Introduction

Iterative Dichotomiser 3 or ID3 is an algorithm which is used to generate decision tree, details about the ID3 algorithm is in here. There are many usage of ID3 algorithm specially in the machine learning field. In this article, we will see the attribute selection procedure uses in ID3 algorithm. Attribute selection section has been divided into basic information related to data set, entropy and information gain has been discussed and few examples have been used to show How to calculate entropy and information gain using example data.

Attribute selection

Attribute selection is the fundamental step to construct a decision tree. There two term Entropy and Information Gain is used to process attribute selection, using attribute selection ID3 algorithm select which attribute will be selected to become a node of the decision tree and so on. Before dive into deep need to introduce few terminology used in attribute selection process,

Outlook	Temperature	Humidity	Wind	Play ball
Sunny	Hot	High	Weak	No
Sunny	Hot	High	Strong	No
Overcast	Hot	High	Weak	Yes
Rain	Mild	High	Weak	Yes
Rain	Cool	Normal	Weak	Yes
Rain	Cool	Normal	Strong	No
Overcast	Cool	Normal	Strong	Yes
Sunny	Mild	High	Weak	No
Sunny	Cool	Normal	Weak	Yes
Rain	Mild	Normal	Weak	Yes
Sunny	Mild	Normal	Strong	Yes
Overcast	Mild	High	Strong	Yes
Overcast	Hot	Normal	Weak	Yes
Rain	Mild	High	Strong	No
			Total	14

Fig 1: Data set to calculate Entropy and Information gain using ID3 Algorithm

Attributes

In the above table, Day, Outlook, Temperature, Humidity, Wind, Play ball denotes as attributes,

Class(C) or Classifier

among these attributes Play ball refers as Class(C) or Classifier. Because based on Outlook, Temperature, Humidity and Wind we need to decide whether we can Play ball or not, that’s why Play ball is a classifier to make decision.

» **WHAT THIS TASK INVOLVES**: From the data set in the article on ID3 attribute selection, list every row whose "Play ball" value is "No", giving its Outlook, Temperature, Humidity and Wind values in table order.

» **RECORDED INFORMATION**:
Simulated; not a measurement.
{"formula": "Ba3V2O8", "space_group": "R-3m", "property": "the optical frequencies, with the atoms that move in each", "method": {"name": "lattice dynamics at Γ, starting from the crystal as relaxed in B3LYP", "program": "our DFT code", "run_in": "B3LYP", "as_run": ["Our DFT code calculated the vibrations at Γ by perturbation theory in B3LYP, for the relaxed crystal. The force constants come from a coarser k-mesh than usual, and are corrected by the change that r²SCAN shows between the two."], "in_general": "The harmonic frequencies at the zone centre of the primitive cell are calculated in the ground state's own method and magnetic order, for a metal or an insulator. They leave out the longitudinal shift, anharmonicity and the rest of the zone, so they can't show that a crystal is stable. Against 15 or more crystals' measurements, r²SCAN's and HSE06's highest frequency was typically 2 or 3% off, more if soft. Our DFT code gives the force constants, or VASP the forces on displaced atoms, from which our own scripts take them. The scripts impose the crystal's symmetry and the acoustic sum rule, and find the modes."}, "notes": ["Our DFT code calculated the vibrations at Γ by perturbation theory in B3LYP, for the relaxed crystal. The force constants come from a coarser k-mesh than usual, and are corrected by the change that r²SCAN shows between the two."], "structure": {"cell": {"a": 5.889, "c": 21.433}, "sites": [["Ba", "3a", 0, 0, 0], ["Ba", "6c", 0, 0, 0.2054], ["V", "6c", 0, 0, 0.4069], ["O", "6c", 0, 0, 0.328], ["O", "18h", 0.1588, 0.8412, 0.5665]], "relaxed_in": "B3LYP", "starting_structure": "a measured one from the Crystallography Open Database"}, "values": {"lowest_optical_vibration_at_Γ_in_cm⁻¹": 38, "highest_vibration_at_Γ_without_the_longitudinal_shift_in_cm⁻¹": 878}, "notes_on_the_results": {"notes": ["Optical vibrations at Γ in cm⁻¹, each with the element that has the largest share of its kinetic energy: 38 (×2, 69% Ba), 58 (100% O), 86 (×2, 50% Ba), 93 (100% O), 93 (×2, 99% Ba), 102 (96% Ba), 118 (×2, 59% O), 129 (99% Ba), 146 (36% Ba), 159 (×2, 98% O), 159 (×2, 80% O), 173 (51% V), 327 (×2, 99% O), 351 (×2, 95% O), 359 (×2, 78% O), 379 (78% O), 386 (×2, 80% O), 422 (90% O), 777 (×2, 63% O), 783 (×2, 62% O), 815 (74% O), 840 (67% O), 865 (97% O), 878 (93% O). In a polar crystal these are the transverse frequencies.", "Each element's frequency in cm⁻¹, if one of its atoms moved in every primitive cell, all in step, with the other atoms held, as a root mean square over sites and directions: Ba 92, V 518 and O 467. The root mean square of all the frequencies at Γ, with the three acoustic ones as zero, is 421 cm⁻¹."]}, "run_times": {"this_calculation": ["Our DFT code, B3LYP DFPT Γ-point phonons with their ground state (13 atoms, 25 k-points): 7.6 min on 16 vCPUs (AMD EPYC).", "Our DFT code, r²SCAN DFPT Γ-point phonons with their ground state, 2 runs (13 atoms): 8 s (25 k-points) and 10 s (50 k-points) on 16 vCPUs (AMD EPYC).", "Together these used 2.1 vCPU-hours."]}}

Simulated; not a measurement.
{"formula": "Mg8Pt2In", "space_group": "C2/m", "property": "orbital make-up of the electronic states", "method": {"name": "r²SCAN, with Löwdin's projections of the states", "program": "our DFT code", "known_error": "In our tests on 61 crystals, our DFT code and VASP agreed within 0.05 eV on a centre and 1 point on a share nine times in ten, but another choice of orbitals often changes a share by 10 to 60% of itself, and typically moves a centre by 0.1 eV, or by 0.3 for an early metal's d and 0.7 for a metal's p."}, "notes": ["Our DFT code projects the states on free atoms' orbitals, made orthogonal by Löwdin's method, and our own script averages over energy, so counts and shares are approximate.", "A shell's centre is the mean energy of the middle 80% of its filled states, over all its element's atoms, and its marks are the means around their 10% and 90% points. Its count includes its share of the bonds, so a formally empty shell has one too.", "Energies are from the Fermi level, and states are counted down to −12 eV, or −17 for In 5s and In 5p. A shell may have gaps between its marks, so its centre is a mean and needn't be a level. Weight in a distant band can pull a mark far out, and the centre too.", "Densities of states are of both spins, and are converged to about 5%, except beside narrow peaks and in dips. Those at the Fermi level are averaged over about 0.1 eV, so beside a steep edge they take in its tail.", "These states are calculated without spin–orbit coupling, which would split In 5p and Pt 5d."], "caution": "Some of these results are doubtful; see the notes after them.", "structure": {"cell": {"a": 15.517, "b": 4.47, "c": 6.91, "beta": 114.52}, "sites": [["Mg", "4i", 0.1093, 0, 0.4641], ["Mg", "4i", 0.1782, 0, 0.9318], ["Mg", "4i", 0.3136, 0, 0.7213], ["Mg", "4i", 0.4722, 0, 0.2591], ["Pt", "4i", 0.3166, 0, 0.3269], ["In", "2a", 0, 0, 0]], "relaxed_in": "r²SCAN", "starting_structure": "a calculated one from the Alexandria database"}, "values": {"filled_shells": {"Pt 5d": {"electrons_per_atom": 9.5, "centre_eV": -3.42, "lower_mark_eV": -4.1, "upper_mark_eV": -2.5}, "In 5s": {"electrons_per_atom": 1.7, "centre_eV": -5.76, "lower_mark_eV": -7.7, "upper_mark_eV": -2.2}, "In 5p": {"electrons_per_atom": 3.8, "centre_eV": -2.37, "lower_mark_eV": -4.9, "upper_mark_eV": -0.5}}, "states_at_the_fermi_level_per_eV_per_atom": 0.31, "mean_states_per_eV_per_atom_in_ranges_from_the_fermi_level": {"−1.5 to 0 eV": 0.35, "−0.3 to 0 eV": 0.32, "0 to 0.3 eV": 0.31, "0 to 1.5 eV": 0.3}, "shares_at_the_fermi_level_percent": {"In 5p": 19, "Pt 5d": 7, "In 5s": 1, "the rest": 73}, "states_at_the_fermi_level_per_eV_per_atom_of_its_element": {"Pt 5d": 0.12, "In 5s": 0.051, "In 5p": 0.66}}, "ground_state": {"method": "r²SCAN", "program": "our DFT code", "energy_above_hull_meV_per_atom": 20, "magnetic_order": "none"}, "notes_on_the_results": {"notes": ["Within 1.5 eV of the Fermi level the density of states, per eV and atom and averaged over about 0.1 eV, is highest (0.40) at −1.45 eV. Within 1.5 eV of the Fermi level it is lowest (0.27) at +1.10 eV.", "The rest of the states lies in shells that aren't named, such as most elements' outer s, or in no orbital, as between the atoms. At the Fermi level it is so large that the named shells are a poor description. Most metals' empty p shells aren't projected on, so their neighbours' counts and shares take in part of that weight.", "The remaining notes are on the crystal's structure and ground state.", "The crystal's relaxation moved far from the starting structure.", "The crystal's relaxation began in space group P1 with 11 atoms in the primitive cell, and ended within 0.03 Å of the higher symmetry of space group C2/m."]}, "run_times": {"this_property": ["Our DFT code, r²SCAN single point with density of states (11 atoms, 240 k-points, 1,760-point k-mesh for the density of states): 91 s on 16 vCPUs (Intel Xeon)."]}}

» **WRITTEN SOLUTION**:
- Sunny, Hot, High, Weak
- Sunny, Hot, High, Strong
- Rain, Cool, Normal, Strong
- Sunny, Mild, High, Weak
- Rain, Mild, High, Strong